*Aim of the task*
Identify each line below that contains the word "cell", and copy it out.

*Data*
DFT results

- 3R-GaSe: PBE+D3(BJ) (remark: without LO-TO splitting) top zone-centre optical mode 303 cm⁻¹ [experiment: highest zone-centre phonon 307.4 cm⁻¹ (γ, single crystal, 298 K, A1 mode, Raman scattering)]
- CdHgSe2 in P-4m2, -4.5% biaxial strain parallel to (001), zero out-of-plane strain: PET-OMat-S (machine-learned potential) (remark: without LO-TO splitting) top zone-centre optical mode 194 cm⁻¹
- anatase TiO2, (001) biaxial strain, ε = -1%: GFN1-xTB (tight binding) (remark: without LO-TO splitting) top zone-centre optical mode 559 cm⁻¹ [experiment: unstrained TiO2 (anatase, I41/amd): highest zone-centre phonon 639 cm⁻¹ (powder, Raman)]
- NbN in P63/mmc, fixed HfN cell: GGA-PBEsol (remark: without LO-TO splitting) top zone-centre optical mode 609 cm⁻¹
- BiSbSe3 in R3m: PBE+D3(BJ) (remark: without LO-TO splitting) top zone-centre optical mode 193 cm⁻¹
- Na2LiBiO4 in P-6m2: SevenNet-l3i5 (machine-learned potential) (remark: without LO-TO splitting) top zone-centre optical mode 512 cm⁻¹
- Ba2AgSb in Fm-3m: GGA-PBEsol (remark: without LO-TO splitting) top zone-centre optical mode 95 cm⁻¹
- rutile-type SiO2: DFT-LDA (remark: without LO-TO splitting) top zone-centre optical mode 944 cm⁻¹ [experiment: highest zone-centre phonon 966.2 cm⁻¹ (Raman)]
- chalcopyrite BeSiN2, +1.6% uniaxial deformation along [001], cell otherwise fixed: GGA-PBEsol (remark: without LO-TO splitting) top zone-centre optical mode 870 cm⁻¹
- ScGaN2 in P4/mmm, on the lattice of ScAlN2: PET-MAD-S 1.6 (machine-learned potential) (remark: without LO-TO splitting) top zone-centre optical mode 632 cm⁻¹
- GeSiO4 in Cmmm, [001], [100] shear strain component = +1.12%: GGA-PBE (remark: without LO-TO splitting) top zone-centre optical mode 852 cm⁻¹
- YSc2N3 in P-3m1, -2% uniaxial strain parallel to [0001]: PET-OMat-S+D3(BJ) (machine-learned potential) (remark: without LO-TO splitting) top zone-centre optical mode 628 cm⁻¹
- IrSi in Pm-3m: GGA-PBE (remark: without LO-TO splitting) top zone-centre optical mode 175 cm⁻¹
- ZrSiC2 in P63mc: GGA-PBEsol (remark: without LO-TO splitting) top zone-centre optical mode 797 cm⁻¹
- InP, (001) biaxial strain, ε = +1%: PET-OMat-S (machine-learned potential) (remark: without LO-TO splitting) top zone-centre optical mode 281 cm⁻¹ [experiment: unstrained InP (zinc blende (B3), F-43m): highest zone-centre phonon 306.9 cm⁻¹ (confocal micro-Raman)]
- InF3 in P-3m1, at p = 12 GPa: PET-OMat-S+D3(BJ) (machine-learned potential) (remark: without LO-TO splitting) top zone-centre optical mode 643 cm⁻¹
- ScAlN2 in P4/mmm, -2% biaxial strain in the (001) plane: GGA-PBE (remark: without LO-TO splitting) top zone-centre optical mode 602 cm⁻¹
- BN in Fmm2, (010) biaxial strain, ε = +1.2%: rev-vdW-DF2 (remark: without LO-TO splitting) top zone-centre optical mode 1277 cm⁻¹ [experiment: unstrained BN (hexagonal, AA' stacking, P63/mmc): highest zone-centre phonon 1366 cm⁻¹ (Raman spectroscopy)]
- Ba2LaVO6 in C2/m: GGA-PBEsol (remark: without LO-TO splitting) top zone-centre optical mode 746 cm⁻¹
- V2O2Se in I4/mmm: MACE-MPA-0 (machine-learned potential) (remark: without LO-TO splitting) top zone-centre optical mode 596 cm⁻¹
- InGaPAs in R3m, (0001) biaxial strain, ε = -0.75%: GFN1-xTB (tight binding) (remark: without LO-TO splitting) top zone-centre optical mode 319 cm⁻¹
- GaAl2Sb2As in P3m1, +3% biaxial strain in the (10-10) plane: GGA-PBE (remark: without LO-TO splitting) top zone-centre optical mode 319 cm⁻¹
- IrSbTe in Pca21: GGA-PBEsol (remark: without LO-TO splitting) top zone-centre optical mode 209 cm⁻¹
- GeHf2O6 in C222, (100) biaxial strain, ε = +1.5%: GGA-PBE (remark: without LO-TO splitting) top zone-centre optical mode 946 cm⁻¹
- CuGaSTe in R3m, -1% uniaxial strain parallel to [0001]: PET-MAD-S 1.6 (machine-learned potential) (remark: without LO-TO splitting) top zone-centre optical mode 382 cm⁻¹
- Al2AsBi in P3m1, fixed Al2AsSb cell: GGA-PBE (remark: without LO-TO splitting) top zone-centre optical mode 361 cm⁻¹
- Mg2VO4 in Fd-3m: MACE-MPA-0 (machine-learned potential) (remark: without LO-TO splitting) top zone-centre optical mode 744 cm⁻¹
- ScBi2FeO6 in R3, (0001) biaxial strain, ε = +2.25%: PET-OMat-S (machine-learned potential) (remark: not the ground state; without LO-TO splitting) top zone-centre optical mode 604 cm⁻¹
- NaCl-type InTe, (001) biaxial strain, ε = -0.5%: GGA-PBE (remark: without LO-TO splitting) top zone-centre optical mode 83 cm⁻¹
- Sr3PbF8 in Pm-3m, fixed Ca3PbF8 cell: GGA-PBE (remark: without LO-TO splitting) top zone-centre optical mode 396 cm⁻¹
- Li2BiCl5 in I4/m: DFT-LDA (remark: without LO-TO splitting) top zone-centre optical mode 506 cm⁻¹
- α-SnO, (001) biaxial strain, ε = -1.5%: PBE+D3(BJ) (remark: without LO-TO splitting) top zone-centre optical mode 476 cm⁻¹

*Solution to the problem*
- NbN in P63/mmc, fixed HfN cell: GGA-PBEsol (remark: without LO-TO splitting) top zone-centre optical mode 609 cm⁻¹
- chalcopyrite BeSiN2, +1.6% uniaxial deformation along [001], cell otherwise fixed: GGA-PBEsol (remark: without LO-TO splitting) top zone-centre optical mode 870 cm⁻¹
- Al2AsBi in P3m1, fixed Al2AsSb cell: GGA-PBE (remark: without LO-TO splitting) top zone-centre optical mode 361 cm⁻¹
- Sr3PbF8 in Pm-3m, fixed Ca3PbF8 cell: GGA-PBE (remark: without LO-TO splitting) top zone-centre optical mode 396 cm⁻¹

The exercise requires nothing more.